"Old Settlers Day" has come to be in almost every part of the country west of the Mississippi river, a universally observed day and is looked forward to with by far more interest among older men and women than any of our regular state and national holidays.  And the reason of this is good.  Friendship and early associations, 'midst poverty and hardship, while battling for an existence at home building, create ties that are seldom broken.  The cloak of charity is thrown over, many a fault and even sin, by those who stood beside the pioneer camp-fire-by the log cabin door and within the neighborhood of any given 'early settlement,' whether it was in Lyon County or older earlier settled portions of the West.  And well that it is so.  What an old soldiers' reunion is to the battle-marked veterans, the old settlers reunions are to the pioneers.  These annual meetings, where assemble the old and the young and where is reviewed and for the time being life lived over again--early days recalled and memories revived of incidents long since almost forgotten are valuable to society and are usually an index true to the life and character of any people.  It is upon such occasions that men and women unbend, as it were, and throw off the garb of caste, society, church, and political belief; a day when all meet and never refer or seldom think of former petty differences.  Here men lay aside their helmets and reveal to one another the grace and amity of their hitherto stern countenances.  Here among old time friends is true happiness and rest.

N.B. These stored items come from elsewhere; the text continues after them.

Computed values

- InAl₅As₃P₃ (P3m1), (0001) plane strained biaxially by -3%, remaining dimensions unchanged: PET-OMAD-S (machine-learned potential) (remark: without LO-TO splitting) highest Γ-point phonon frequency 469 cm-1
- open-framework Si (Si24), under biaxial strain of -1% in the (010) plane: DFT-r2SCAN (remark: without LO-TO splitting) highest Γ-point phonon frequency 545 cm-1 [experimental value: unstrained Si (Fd-3m): highest zone-centre phonon 520 cm⁻¹ (Raman scattering)]
- ordered Mg₀.₈Zn₀.₂Se (R3m): HISS (remark: without LO-TO splitting) highest Γ-point phonon frequency 342 cm-1
- GaAl₂B₂N₅ (Cm), sheared by +1.8% between the [001] and [010] axes: PET-MAD-S 1.6 (machine-learned potential) (remark: without LO-TO splitting) highest Γ-point phonon frequency 1015 cm-1
- 1T-Gd₂CCl₂ (P3̄m1): HSE06+D3(BJ) (remark: without LO-TO splitting) highest Γ-point phonon frequency 525 cm-1
- ordered In₀.₅Ga₀.₅Se (P3m1), sheared by +1.5% between the [112̄0] and [0001] axes: rVV10 (remark: without LO-TO splitting) highest Γ-point phonon frequency 249 cm-1
- Sc₃Pb₂ (R3̄m): DFT-r2SCAN (remark: without LO-TO splitting) highest Γ-point phonon frequency 265 cm-1
- MgGa2HfO6 (R3), +2.4% uniaxial strain along [11-20], other dimensions held: DFT-r2SCAN (remark: without LO-TO splitting) highest Γ-point phonon frequency 671 cm-1
- WAlO₄ (Cmmm), (010) plane strained biaxially by +3.6%, remaining dimensions unchanged: DFT-HSE06 (remark: without LO-TO splitting) highest Γ-point phonon frequency 811 cm-1
- Ga₂Se₃ (I4₁md), (001) plane strained biaxially by +2.4%, remaining dimensions unchanged: DFT-PBEsol (remark: without LO-TO splitting) highest Γ-point phonon frequency 292 cm-1
- Sc₄In₃N₇ (R3m): PET-OMat-S+D3(BJ) (machine-learned potential) (remark: without LO-TO splitting) highest Γ-point phonon frequency 629 cm-1
- ZrSnPtS6 (P3m1), +1.5% shear strain between [1-100] and [0001]: rVV10 (remark: without LO-TO splitting) highest Γ-point phonon frequency 339 cm-1
- CdTe, uniaxially strained by +1.5% along [110]: DFT-r2SCAN (remark: without LO-TO splitting) highest Γ-point phonon frequency 136 cm-1 [experimental value: unstrained CdTe (F-43m): highest zone-centre phonon 141 cm⁻¹ (Raman scattering)]
- Sn2Si7C (R3m): DFT-r2SCAN (remark: without LO-TO splitting) highest Γ-point phonon frequency 723 cm-1
- RbNa2BN2 (I4/mmm): PET-MAD-S 1.6 (machine-learned potential) (remark: without LO-TO splitting) highest Γ-point phonon frequency 1653 cm-1
- ordered InP₀.₂As₀.₆Sb₀.₂ (Imm2): DFT-PBEsol (remark: without LO-TO splitting) highest Γ-point phonon frequency 291 cm-1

It was more than a third of a century ago that the vanguard of civilization turned their faces, with hope and expectancy toward northwestern Iowa, many of them young and in their prime--leaving father and mother and schoolmates behind them in pleasant homes in someone of the older sections of Iowa, Wisconsin or possibly farther east.  Many, too, were the soldiers who had but a short time prior stacked arms at the close of the Civil conflict and sought first a blushing bride and net a home on some of the unbroken domain of Uncle Sam.  The Homestead Act of 1864, and their military service entitled them to many of his rich, broad acres in this county--hence they, too, swelled the number who sailed over these wild, sea-like prairies in no better craft than an ox-team "prairie schooner," or four-horse stage coach.  The summer's heat and fearful winter blasts were both arrayed against them, but their daring souls had faith; they had constancy; they had perseverance, but they lacked cold cash, generally.  Their faith triumphed over fear, or they never would have come hither.  The pioneer's life has always been too busy, too earnest, for him to stop long enough to tell the world of himself.  He makes history, but leaves it for other to write.  He, the sturdy pioneer, lays the foundations; he organizes society and frames constitutions, and then steps aside and leaves others to the details and routing of further administration.  The pioneer comes to dig and delve, to plant and saw, to hew and build, the crooked to make straight, the rough to make smooth.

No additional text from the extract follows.